French verdict

January 02, 2013 - 1:07:16 am

President Francois Hollande must rethink his punishing 75 percent tax on the super-rich.

The verdict of the French constitutional court on December 29 that President Francois Hollande’s 75 percent millionaire tax wasn’t acceptable has a dealt a severe blow to the president. The ruling shows the limits of his ability to tap high earners to boost the economy, and secondly, it comes as a major relief to the wealthy in France who have resented the high tax, a few of whom have even migrated to other European countries to escape the tax.

The tax was one of Hollande’s campaign promises and he said he was left with few options to revive the economy, facing the difficult task of cutting the public deficit to three percent of gross domestic product this year from a projected 4.5 percent last year. But the decision was controversial and became a focal point of discontent among entrepreneurs and other wealth creators. But it’s not only the rich and market experts who had opposed a tax of 75 percent on the super-rich, even others were surprised at the move. Seventy-five percent is considered too punishing and confiscatory, and will do more harm to the economy than good. Hollande could have settled for a smaller percentage, a more acceptable slab. Anyway, the court ruling has injected some sanity into the whole process.

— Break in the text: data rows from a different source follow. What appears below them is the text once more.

Relaxed surfaces of Cs2SnCaI6 (P21/c)

Miller indices refer to the conventional cell with roughly a = 12.3 Å, b = 8.5 Å, c = 8.7 Å, beta = 90.5°. A slab's termination, or an adsorbate's site, needn't be the most stable one. Unless it was free, the lattice is the bulk crystal's, which may come from another functional.

A (100) slab (2 Ca, 4 Cs, 12 I and 2 Sn atoms), relaxed in r2SCAN+rVV10 with the first 10 atoms held:
20
Lattice="8.4124 0 0 0 8.7411 0 0 0 25.9838" pbc="T T F"
Cs 0.202 3.694 11.667
I 4.782 4.275 11.684
Cs 4.005 8.065 11.667
I 7.837 8.645 11.684
I 2.533 1.66 14.338
I 1.673 6.031 14.338
Ca 4.206 4.266 14.731
Ca 0 8.637 14.731
I 6.739 2.502 15.124
I 5.879 6.873 15.124
I 6.881 2.678 8.366
I 5.738 7.048 8.366
Sn 4.332 4.058 8.711
Sn 8.287 8.429 8.711
I 2.567 1.714 9.21
I 1.64 6.084 9.21
Cs 4.205 0.419 17.562
Cs 0.001 4.79 17.562
I 3.84 4.259 17.81
I 0.366 8.63 17.81

A (001) slab (4 Ca, 8 Cs, 24 I and 4 Sn atoms), relaxed in r2SCAN+rVV10:
40
Lattice="8.4124 0 0 0 12.2786 0 0 0 33.0158" pbc="T T F"
I 6.96 0.283 8.262
I 6.94 6.023 8.38
Sn 4.443 0.202 9.649
I 3.675 3.194 9.656
I 4.248 9.191 9.817
Ca 4.486 6.13 10.046
Cs 8.147 9.24 10.051
Cs 8.206 3.163 10.523
I 1.779 6.413 11.725
I 1.664 12.09 11.771
I 5.735 0.402 12.299
I 5.904 5.785 12.721
Cs 3.946 9.294 13.668
Sn 0.049 0.039 14.212
I 7.859 9.203 14.207
Ca 0.11 6.165 14.338
I 0.538 3.113 14.399
Cs 4.385 3.059 14.935
I 2.401 11.929 16.012
I 2.637 6.591 16.059
I 6.608 0.473 17.004
I 6.843 5.811 16.956
Cs 0.179 9.343 18.08
I 4.744 9.289 18.617
Ca 4.316 6.237 18.678
Sn 4.255 0.085 18.804
I 3.653 3.199 18.809
Cs 8.153 3.108 19.348
I 1.697 6.617 20.295
I 1.529 12 20.717
I 5.87 0.312 21.245
I 5.986 5.989 21.291
Cs 4 9.239 22.493
Cs 3.94 3.162 22.965
Ca 0.28 6.272 22.97
I 0.042 3.211 23.199
I 7.881 9.208 23.36
Sn 0.237 12.2 23.367
I 2.734 6.38 24.636
I 2.754 12.119 24.753

A (010) slab (4 Ca, 8 Cs, 24 I and 4 Sn atoms), relaxed in r2SCAN+rVV10:
40
Lattice="8.7411 0 0 -0.0694 12.2784 0 0 0 32.3451" pbc="T T F"
I 1.588 0.082 8.151
I 1.681 5.988 8.245
Sn 4.093 0.004 9.586
I 4.447 9.165 9.56
Cs 0.003 3.089 10.019
Ca 4.065 6.13 10.01
Cs 0.546 9.146 10.17
I 4.524 3.112 10.306
I 6.905 6.396 11.46
I 6.956 11.985 11.514
I 2.668 12.053 12.185
I 2.532 6.421 12.607
I 8.717 3.12 13.835
Cs 4.856 9.284 13.8
Sn 8.572 12.262 13.963
Ca 8.554 6.173 14.1
Cs 3.885 2.998 14.259
I -0.038 9.214 14.539
I 6.258 0.253 15.73
I 5.905 5.911 15.651
I 1.887 0.253 16.615
I 1.534 5.911 16.694
I 4.332 9.214 17.806
Cs 8.255 2.998 18.086
Ca 4.184 6.173 18.245
Sn 4.202 12.262 18.382
I 4.346 3.12 18.51
Cs 0.486 9.284 18.545
I 6.903 6.421 19.738
I 7.038 12.053 20.16
I 2.585 11.985 20.831
I 2.535 6.396 20.885
I 0.154 3.112 22.039
Cs 4.916 9.146 22.175
Cs 4.374 3.089 22.326
Ca 8.436 6.13 22.335
Sn 8.463 0.004 22.759
I 0.077 9.165 22.785
I 6.052 5.988 24.1
I 5.958 0.082 24.194

A (011) slab (4 Ca, 8 Cs, 24 I and 4 Sn atoms), relaxed in r2SCAN+rVV10 with the first 8 atoms held:
40
Lattice="12.1316 0 0 -0.05 12.2785 0 0 0 28.5487" pbc="T T F"
Cs 9.382 3.019 13.72
Cs 3.037 3.018 14.011
I 12.076 0.342 14.297
I 12.086 5.687 14.291
I 7.223 6.473 14.258
I 7.233 11.818 14.251
Cs 4.141 9.142 14.538
Cs 9.927 9.141 14.828
I 0.725 11.835 8.043
I 0.766 6.678 8.153
Cs 10.09 9.146 8.671
Cs 3.193 9.238 9.202
I 9.584 0.441 10.519
I 9.455 5.599 10.559
I 6.756 9.011 10.583
I 0.98 3.053 10.795
Sn 0.41 0.079 10.887
Ca 0.395 6.079 11.089
Ca 6.559 6.032 11.399
Sn 6.501 12.208 11.457
I 6.094 2.983 11.692
I 3.512 6.384 11.799
I 0.14 9.12 11.77
I 3.533 11.878 11.988
I 3.644 0.282 16.56
I 3.665 5.776 16.75
I 7.038 3.04 16.778
I 1.083 9.176 16.857
Ca 0.619 6.128 17.15
Sn 0.627 12.231 17.091
Ca 6.782 6.081 17.46
Sn 6.767 12.081 17.662
I 6.198 9.107 17.754
I 0.422 3.148 17.966
I 9.854 6.561 17.989
I 9.726 11.719 18.03
Cs 3.984 2.922 19.347
Cs 9.219 3.014 19.877
I 6.412 5.482 20.395
I 6.452 0.325 20.506

A (21-1) slab (6 Ca, 12 Cs, 36 I and 6 Sn atoms), relaxed in r2SCAN+rVV10:
60
Lattice="12.1316 0 0 0.4147 17.2208 0 0 0 28.8128" pbc="T T F"
I 11.922 6.127 8.186
I 6.25 11.444 8.439
I 0.631 14.245 8.456
I 5.911 2.937 8.561
I 9.645 17.053 9.193
I 3.285 8.07 9.816
Sn 12.458 16.736 9.934
Sn 6.078 0.403 10.007
Cs 2.549 4.164 9.998
Ca 0.21 8.402 10.073
Ca 6.234 8.995 10.106
Cs 9.209 4.303 10.169
Cs 9.528 12.96 10.228
I 9.322 9.06 10.259
Cs 3.678 13.267 10.572
I 3.181 0.262 10.733
I 0.833 10.964 11.882
I 11.776 2.291 12.042
I 6.457 6.294 11.95
I 6.811 14.838 12.059
I 6.911 1.79 12.516
I 11.901 6.698 12.539
I 11.989 15.311 12.523
I 5.714 10.463 12.671
I 3.282 4.037 13.75
Cs 3.028 8.106 13.928
I 9.568 12.141 14.248
Cs 8.809 8.396 14.279
Sn 0.232 4.25 14.406
Sn 6.298 4.25 14.406
Ca 0.44 12.86 14.406
Ca 6.506 12.86 14.406
Cs 3.787 0.104 14.534
I 3.443 13.58 14.565
Cs 9.568 0.394 14.885
I 9.315 4.463 15.062
I 7.297 15.258 16.142
I 0.695 1.803 16.274
I 5.685 6.71 16.297
I 1.022 10.41 16.29
I 0.821 6.209 16.77
I 6.2 10.882 16.754
I 6.139 2.206 16.862
I 12.178 14.757 16.931
I 9.416 8.238 18.08
Cs 9.333 12.453 18.241
Cs 3.387 4.197 18.643
Cs 3.483 12.761 18.584
I 3.689 16.661 18.554
Ca 0.255 0.098 18.74
Ca 6.777 16.725 18.707
Cs 10.047 4.336 18.815
Sn 6.518 8.097 18.806
Sn 0.553 8.985 18.878
I 9.311 0.43 18.997
I 3.366 8.667 19.62
I 6.685 5.563 20.251
I 12.38 11.476 20.357
I 6.761 14.276 20.374
I 0.674 2.373 20.626

A (211) slab (6 Ca, 12 Cs, 36 I and 6 Sn atoms), relaxed in r2SCAN+rVV10 with the first 20 atoms held:
60
Lattice="12.1316 0 0 -0.5147 17.2883 0 0 0 28.7666" pbc="T T F"
I 5.868 1.986 12.514
I 11.562 6.891 12.529
I 5.598 10.671 12.537
I 0.41 15.556 12.495
I 9.019 13.276 13.679
Cs 8.867 9.204 13.994
I 3.212 5.22 14.214
Cs 2.522 8.999 14.201
Sn 0.182 4.487 14.383
Sn 6.248 4.487 14.383
Ca -0.075 13.131 14.383
Ca 5.991 13.131 14.383
I 9.284 3.754 14.553
Cs 9.46 17.263 14.566
Cs 3.114 17.059 14.772
I 2.963 12.987 15.087
I 0.935 2.083 16.238
I 6.384 15.591 16.23
I 6.628 6.988 16.253
I 11.571 10.706 16.272
I -0.402 14.961 8.118
I 6.704 2.667 8.257
I 5.71 11.758 8.398
I 0.163 5.503 8.562
I 3.354 0.182 9.303
Sn 0.138 8.067 9.884
Sn 6.155 9.301 9.921
Cs 8.862 13.396 9.943
Cs 2.566 13.367 10.003
Ca -0.139 17.215 10.048
Ca 6.336 0.339 10.067
I 9.029 9.597 10.079
Cs 3.684 4.242 10.198
I 2.974 8.051 10.434
I 9.42 0.033 10.571
Cs 9.318 4.038 10.618
I 0.589 2.491 11.919
I 6.676 6.43 11.938
I 5.49 15.022 11.888
I 0.207 11.165 12.014
I 5.82 2.544 16.829
I 11.908 6.483 16.847
I -0.357 15.097 16.752
I 6.492 11.24 16.878
Cs 3.178 4.936 18.149
I 3.077 8.941 18.196
I 9.523 0.923 18.332
Cs 8.813 4.732 18.569
Ca 6.16 8.635 18.7
Ca -0.011 9.048 18.719
I 2.953 16.665 18.687
Cs 3.12 12.866 18.824
Cs 9.415 12.896 18.763
Sn 5.827 16.961 18.846
Sn 0.227 0.907 18.883
I 9.142 8.792 19.464
I 0.201 3.471 20.205
I 6.271 14.504 20.369
I 5.793 6.306 20.509
I 0.252 11.301 20.648

A (111) slab (4 Ca, 8 Cs, 24 I and 4 Sn atoms), relaxed in r2SCAN+rVV10 with the first 14 atoms held:
40
Lattice="12.1316 0 0 5.7835 13.7144 0 0 0 27.2334" pbc="T T F"
Cs 8.867 12.67 11.767
I 12.732 5.722 11.884
Cs 14.654 12.541 12.027
I 5.868 5.352 12.627
I 15.344 8.957 13.226
I 5.788 1.097 13.458
Sn 6.248 8.314 13.617
Sn 12.314 8.314 13.617
I 0.925 1.817 13.776
I 9.284 7.671 14.008
I 6.628 11.275 14.607
Cs 9.974 4.087 15.206
I 11.896 10.906 15.349
Cs 3.629 3.958 15.466
Sn 5.655 11.212 8.125
I 6.627 4.773 8.419
I 15.125 10.46 8.601
I 6.309 -0.001 9.466
Cs 3.724 6.784 9.842
I 17.671 13.605 9.854
I 3.066 2.806 9.999
Cs 9.23 6.62 10.347
I 6.766 9.579 10.254
Ca 6.203 2.743 10.65
Ca 12.383 2.786 11.054
I 11.697 9.78 11.192
I 9.351 2.894 11.482
I 9.544 0.023 15.69
Ca 6.471 0.309 16.225
I 5.856 7.344 16.336
Ca 0.476 0.022 16.479
I 13.248 6.659 16.639
Cs 15.411 10.065 16.893
I 3.516 0.159 17.118
I 6.864 3.033 17.323
Cs 8.763 9.844 17.41
I 12.18 2.762 18.119
I 9.577 6.153 18.582
I 5.85 11.934 18.845
Sn 12.267 5.501 19.116

A (11-1) slab (4 Ca, 8 Cs, 24 I and 4 Sn atoms), relaxed in r2SCAN+rVV10 with the first 19 atoms held:
40
Lattice="12.1316 0 0 -5.8834 13.6718 0 0 0 28.0827" pbc="T T F"
I 6.758 7.181 11.696
Sn 0 0 11.885
Sn 6.066 0 11.885
I -0.51 6.491 12.074
I -2.848 13.591 12.633
Cs 8.917 3.847 12.745
I 0.6 10.72 12.889
Cs 2.572 3.974 13.006
I 5.868 11.085 13.634
I 3.235 7.551 14.239
I -0.52 1.703 14.449
Ca 0.207 8.169 14.606
Ca 6.273 8.169 14.606
I 6.818 0.963 14.764
I -2.82 8.786 14.974
I 6.678 5.253 15.579
Cs -2.157 12.363 16.207
I -0.186 5.618 16.324
Cs 3.629 12.491 16.468
I 0.071 8.686 8.497
I 9.086 5.237 8.572
I 3.277 6.03 9.045
Ca 0.045 5.774 9.205
Ca 6.198 5.384 9.369
I 6.616 11.887 9.536
I 0.318 2.807 10.144
Cs 3.48 9.729 10.595
I 5.622 2.959 10.979
Cs -2.635 9.814 10.991
I 9.016 0.15 11.079
I 3.161 2.784 16.569
Sn 0.237 2.421 17.233
I 0.735 9.824 17.197
I 5.885 9.129 17.485
Sn 6.334 3.037 17.563
Cs 3.088 6.686 17.942
I 9.202 2.654 18.21
I -5.26 13.343 18.188
Cs 8.93 6.853 18.288
I 5.921 4.85 19.792

A (201) slab (6 Ca, 12 Cs, 36 I and 6 Sn atoms), relaxed in r2SCAN+rVV10 with the first 24 atoms held:
60
Lattice="8.4124 0 0 0 21.42 0 0 0 31.2621" pbc="T T F"
I 2.533 19.544 12.562
I 6.766 9.546 13.051
I 2.56 8.36 13.201
I 6.739 19.783 13.689
Cs 4.005 4.902 14.046
Ca 4.206 0.034 14.378
I 7.837 5.368 14.392
Sn 4.206 10.744 14.378
I 0.575 16.119 14.365
Cs 4.408 16.585 14.711
I 1.673 1.705 15.068
I 5.853 13.128 15.556
I 1.647 11.941 15.706
I 5.879 1.944 16.194
Cs 0.202 8.483 16.551
Ca 0 3.615 16.884
I 4.782 8.949 16.897
Sn 0 14.325 16.884
I 3.631 19.701 16.87
Cs 8.211 20.167 17.216
I 2.533 5.286 17.573
I 6.766 16.709 18.062
I 2.56 15.522 18.211
I 6.739 5.525 18.7
I 2.25 1.292 8.264
I 5.953 12.66 8.383
Cs 4.041 19.451 9.183
Sn 3.986 3.364 9.312
I 0.343 9.255 9.397
I 7.837 19.746 9.403
Ca 4.053 14.403 9.746
I 1.539 16.059 9.706
Cs 4.357 9.379 9.81
I 5.845 5.984 10.548
I 1.828 4.72 10.654
I 5.793 16.358 11.181
Cs 0.201 1.336 11.602
Sn 8.333 7.369 11.595
I 4.769 1.746 11.713
Ca 0.005 17.956 11.776
I 3.296 12.53 11.916
Cs 7.925 13.019 11.948
Cs 3.719 12.05 19.314
I 7.502 12.539 19.346
I 0.563 1.903 19.549
Ca 4.211 7.113 19.486
Cs 4.408 2.312 19.66
Sn 4.126 17.699 19.667
I 1.587 8.71 20.081
I 6.034 20.349 20.609
I 1.639 19.085 20.714
Ca 8.259 10.666 21.516
Cs 0.151 15.69 21.452
I 5.745 9.01 21.557
Sn 8.192 0.284 21.95
I 3.631 5.322 21.859
I 4.55 15.813 21.865
Cs 8.247 5.618 22.079
I 1.747 12.409 22.879
I 6.457 2.357 22.999

A (101) slab (4 Ca, 8 Cs, 24 I and 4 Sn atoms), relaxed in r2SCAN+rVV10 with the first 16 atoms held:
40
Lattice="8.4124 0 0 0 15.1123 0 0 0 31.5341" pbc="T T F"
Cs 8.211 10.497 12.691
I 5.879 13.852 12.787
Ca 0 0.088 13.992
Sn 4.206 7.644 13.992
I 2.533 1.436 15.196
Cs 0.202 4.791 15.292
I 1.647 8.333 15.641
I 4.782 5.116 15.773
I 0.575 12.72 15.761
I 5.853 9.503 15.893
Cs 4.408 13.045 16.242
I 6.739 1.288 16.338
Ca 4.206 2.636 17.543
Sn 0 10.192 17.543
I 1.673 3.984 18.747
Cs 4.005 7.339 18.843
I 4.242 14.823 8.521
I 1.685 3.168 8.645
Cs 8.167 14.872 8.684
I 6.876 11.339 9.251
Sn 0.15 4.893 10.394
Ca 4.405 12.522 10.46
Cs 3.867 1.986 11.61
I 1.716 13.86 11.773
I 3.573 10.015 12.049
I 7.692 2.564 12.092
I 2.419 5.524 12.078
I 6.762 6.912 12.512
I 2.555 10.924 19.022
I 3.485 0.16 19.443
I 7.779 7.821 19.485
I 6.625 12.312 19.456
I 5.922 3.976 19.761
Cs 8.074 0.738 19.924
Ca 0.199 5.314 21.074
Sn 4.356 12.943 21.14
I 2.67 6.497 22.283
Cs 3.96 2.964 22.85
I 5.891 14.668 22.889
I 0.036 3.013 23.013

A (20-1) slab (6 Ca, 12 Cs, 36 I and 6 Sn atoms), relaxed in r2SCAN+rVV10 with the first 24 atoms held:
60
Lattice="8.4124 0 0 0 21.3064 0 0 0 31.3344" pbc="T T F"
I 2.56 19.652 12.565
I 6.739 8.297 13.07
I 2.533 9.438 13.227
I 6.766 19.39 13.732
Cs 4.005 12.886 14.063
I 0.575 1.76 14.432
Ca 4.206 7.081 14.408
I 7.837 12.402 14.384
Sn 4.206 17.735 14.408
Cs 4.408 1.277 14.753
I 1.647 16.08 15.084
I 5.879 4.725 15.588
I 1.673 5.866 15.746
I 5.853 15.818 16.251
Cs 0.202 9.314 16.582
Ca 0 3.51 16.927
I 4.782 8.83 16.903
Sn 0 14.163 16.927
I 3.631 19.495 16.95
Cs 8.211 19.011 17.271
I 2.56 12.508 17.602
I 6.739 1.153 18.107
I 2.533 2.294 18.265
I 6.766 12.246 18.769
I 2.833 16.373 8.014
I 6.643 5.448 8.841
Cs 4.083 19.807 9.162
I 7.997 19.496 9.255
Sn 4.392 3.757 9.434
I 0.601 8.844 9.377
Ca 4.066 14.239 9.612
Cs 4.423 8.534 9.823
I 1.692 1.791 9.931
I 5.924 11.97 10.362
I 1.652 13.067 10.875
I 5.798 1.768 11.043
Cs 0.38 16.582 11.521
Sn 0.08 21.256 11.605
Ca 0.021 10.556 11.75
I 5.008 16.02 11.825
I 3.576 5.268 11.853
Cs 8.196 4.816 12.246
Cs 3.99 5.775 19.089
I 7.782 5.323 19.481
I 0.802 15.877 19.51
Ca 4.227 0.035 19.585
Sn 4.286 10.641 19.729
Cs 4.587 15.315 19.813
I 1.592 8.823 20.292
I 5.858 18.831 20.459
I 1.718 19.927 20.972
I 5.899 8.8 21.404
Cs 0.217 2.057 21.512
Ca 8.272 17.658 21.723
Sn 0.186 6.834 21.9
I 4.808 1.747 21.958
I 3.791 12.402 22.08
Cs 8.289 12.09 22.172
I 2.437 5.143 22.494
I 7.04 15.524 23.32

A (110) slab (4 Ca, 8 Cs, 24 I and 4 Sn atoms), relaxed in r2SCAN+rVV10 with the first 12 atoms held:
40
Lattice="8.7411 0 0 -0.0694 14.8838 0 0 0 29.9476" pbc="T T F"
Ca 4.336 2.687 13.545
Sn 8.672 10.129 13.545
I 4.328 5.526 14.792
I 8.645 13.005 14.818
I 6.942 2.066 15.147
I 6.043 9.53 15.13
Cs 0.537 5.1 15.442
Cs 3.694 12.553 15.449
I 2.571 1.58 15.856
I 1.673 9.013 15.883
Ca 8.706 0.31 17.014
Sn 4.301 7.752 17.014
I 6.731 6.66 8.33
I 6.229 14.746 8.43
Cs 3.985 2.923 8.455
I 2.358 6.361 8.681
I 1.891 14.421 8.708
Cs 0.399 9.64 8.828
Sn 4.263 13.081 9.821
Ca 8.685 5.262 10.132
I 6.304 3.615 11.295
I 6.796 11.195 11.293
Cs 4.721 7.657 11.596
Cs 8.322 0.151 11.733
I 1.823 3.316 11.765
I 2.433 10.839 11.876
I 4.303 14.662 12.32
I 8.608 7.25 12.377
I 6.081 13.728 18.11
I 6.973 6.381 18.272
Cs 7.984 10.303 18.42
I 1.607 13.238 18.722
I 2.538 5.723 18.763
Cs 4.782 2.471 18.983
I 8.639 2.467 19.122
I 4.338 9.821 19.454
Ca 4.142 12.782 20.233
Sn 0.126 5.744 20.472
I 0.493 8.409 21.4
I 4.481 0.131 22.042

O 2.354 4.181 8.225
O 3.984 7.312 8.2
Si 3.521 0.182 8.288
N 10.286 -0.007 8.564
N 8.012 5.098 8.612
N 5.863 3.133 8.738
N 10.905 5.611 8.712
N 8.1 1.644 8.777
Si 7.452 8.112 8.908
Si 5.347 7.022 9.006
Si 8.687 0.068 9.096
Si 1.539 4.978 9.424
Si 0.79 10.078 9.383
Si 6.6 4.531 9.6
Si 9.329 5.765 9.576
N 8.85 7.455 9.659
O 3.836 0.578 9.841
Si 6.806 2.112 9.79
N 5.224 5.595 9.935
O 6.076 8.238 9.854
N 0.356 8.62 10.235
N 2.412 6.284 10.282
O 6.292 0.691 10.39
O 2.887 8.975 10.522
N 1.443 3.742 10.596
N 8.68 9.975 10.613
N 1.304 0.725 10.681
O 9.93 2.435 10.784
N 7.287 3.42 10.794
Si 1.745 7.81 10.826
Si 9.61 8.499 10.834

A cell of the film (44 N, 22 O and 44 Si atoms), relaxed in r2SCAN+rVV10:
110
Lattice="10.8818 0.0427 0.0285 0.0427 10.5321 -0.1121 0.0285 -0.1121 10.9284" pbc="T T T"
Si 2.837 0.15 0.1
Si 0.7 2.417 0.305
N 9.231 5.299 0.279
Si 7.17 0.113 0.643
Si 8.873 3.576 0.579
Si 2.271 5.041 0.655
Si 5.192 6.093 0.76
N 6.851 6.477 1.308
N 4.695 7.673 1.339
N 3.889 5.081 1.373
O 6.746 9.427 1.441
Si 8.549 6.316 1.543
N 9.356 7.92 1.513
N 3.51 10.515 1.538
O 7.222 1.412 1.576
N 1.875 7.98 1.605
Si 3.434 8.737 1.805
N 0.859 2.488 1.924
O 1.272 5.422 1.89
Si 6.263 7.969 1.945
N 8.957 3.059 2.291
Si 1.442 6.794 2.744
Si 7.736 2.022 2.979
Si 10.568 2.905 3.013
O 0.078 9.729 2.967
Si 3.78 5.252 3.124
O 8.781 5.785 3.104
Si 10.037 8.443 3.062
Si 3.394 0.251 3.373
N 3.695 9.117 3.488
N 6.592 7.999 3.607
N 2.835 6.587 3.691
N 0.043 7.079 3.692
N 5.346 5.415 3.755
O 1.952 0.717 3.89
N 2.93 3.993 3.851
N 7.254 0.506 3.967
O 10.34 1.637 4.102
N 6.728 2.89 4.082
N 10.877 4.275 4.094
Si 0.435 0.305 4.222
O 8.952 8.867 4.185
Si 7.426 9.371 4.249
N 4.37 1.344 4.322
Si 9.972 5.732 4.25
Si 3.433 7.884 4.599
Si 6.044 6.733 4.68
Si 6.052 1.444 4.751
Si 6.052 4.273 4.827
Si 3.542 2.792 4.894
Si 1.5 4.245 4.889
N 6.913 5.544 5.621
N 4.796 7.431 5.563
N 2.042 2.847 5.723
O 6.843 9.304 5.75
N 0.473 10.292 5.777
N 4.865 3.475 5.88
O 1.282 5.481 5.999
N 9.541 5.862 6.014
N 2.655 8.434 5.998
O 9.175 1.21 6.459
O 8.042 3.493 6.532
N 6.333 1.314 6.624
Si 8.138 5.13 6.733
Si 1.285 9.057 6.69
Si 0.086 6.16 6.92
Si 4.093 8.18 6.898
Si 6.363 10.09 7.05
Si 10.615 0.821 7.109
Si 7.969 2.024 7.126
O 0.335 7.771 7.076
Si 5.049 2.544 7.306
Si 2.074 2.699 7.38
N 4.733 9.721 7.411
N 3.536 1.753 7.591
O 0.629 2.012 7.704
O 6.539 7.17 7.901
O 2.201 4.149 8.114
N 1.956 9.879 8.11
N 7.586 9.654 8.17
Si 3.466 0.166 8.291
O 3.946 7.262 8.253
N 8.018 5.115 8.521
N 10.253 -0.039 8.552
N 10.774 5.549 8.603
N 5.838 3.13 8.699
N 8.085 1.669 8.772
Si 7.392 8.159 8.935
Si 8.678 0.103 9.115
Si 5.326 7.043 9.051
Si 1.356 4.886 9.315
Si 0.758 10.094 9.391
Si 6.665 4.495 9.464
Si 9.274 5.803 9.524
N 8.772 7.48 9.697
O 3.85 0.51 9.836
Si 6.779 2.119 9.775
O 6.032 8.269 9.912
N 5.461 5.631 9.983
N 2.043 6.164 10.316
N 0.308 8.644 10.287
O 6.285 0.706 10.399
O 2.871 8.914 10.525
N 1.327 0.74 10.614
N 1.552 3.731 10.596
O 10.023 2.565 10.712
N 7.301 3.438 10.739
N 8.694 10.05 10.651
Si 1.694 7.777 10.831
Si 9.563 8.531 10.858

The court said that 75 percent band on incomes of more than one million wasn’t acceptable because it applied to individuals, when French income taxes are generally based on household revenue. As a result, two households with the same total income could end up paying different rates depending on how earnings are divided among their members, counter to the rule of equal tax treatment. The court’s specific objection was that Hollande’s plan would have added extra levies of 18 percent on individuals’ incomes of more than one million euros, while the calculation of income taxes and a four percent exceptional contribution for high earners would have been based on household income.

However, actor Gerard Depardieu, France’s highest-profile tax exile, has said the ruling will not make much difference. Depardieu, who is moving to the Belgian community of Nechin, just across the border, has been engaged in a war of words with the government over his decision. Depardieu wrote that he is leaving “because you consider that success, creativity, talent, anything different, are grounds for sanction.” Bernard Arnault, chief executive officer of LVMH Moet Hennessy Louis Vuitton, had filed an application for Belgian nationality in September, which had invited fierce criticism from the president and his supporters.

Speaking to the nation on New Year’s eve, the president vowed to tax the rich. But he is likely to water down the rate. There is nothing wrong with taxing the rich, as long as it’s not considered punishing.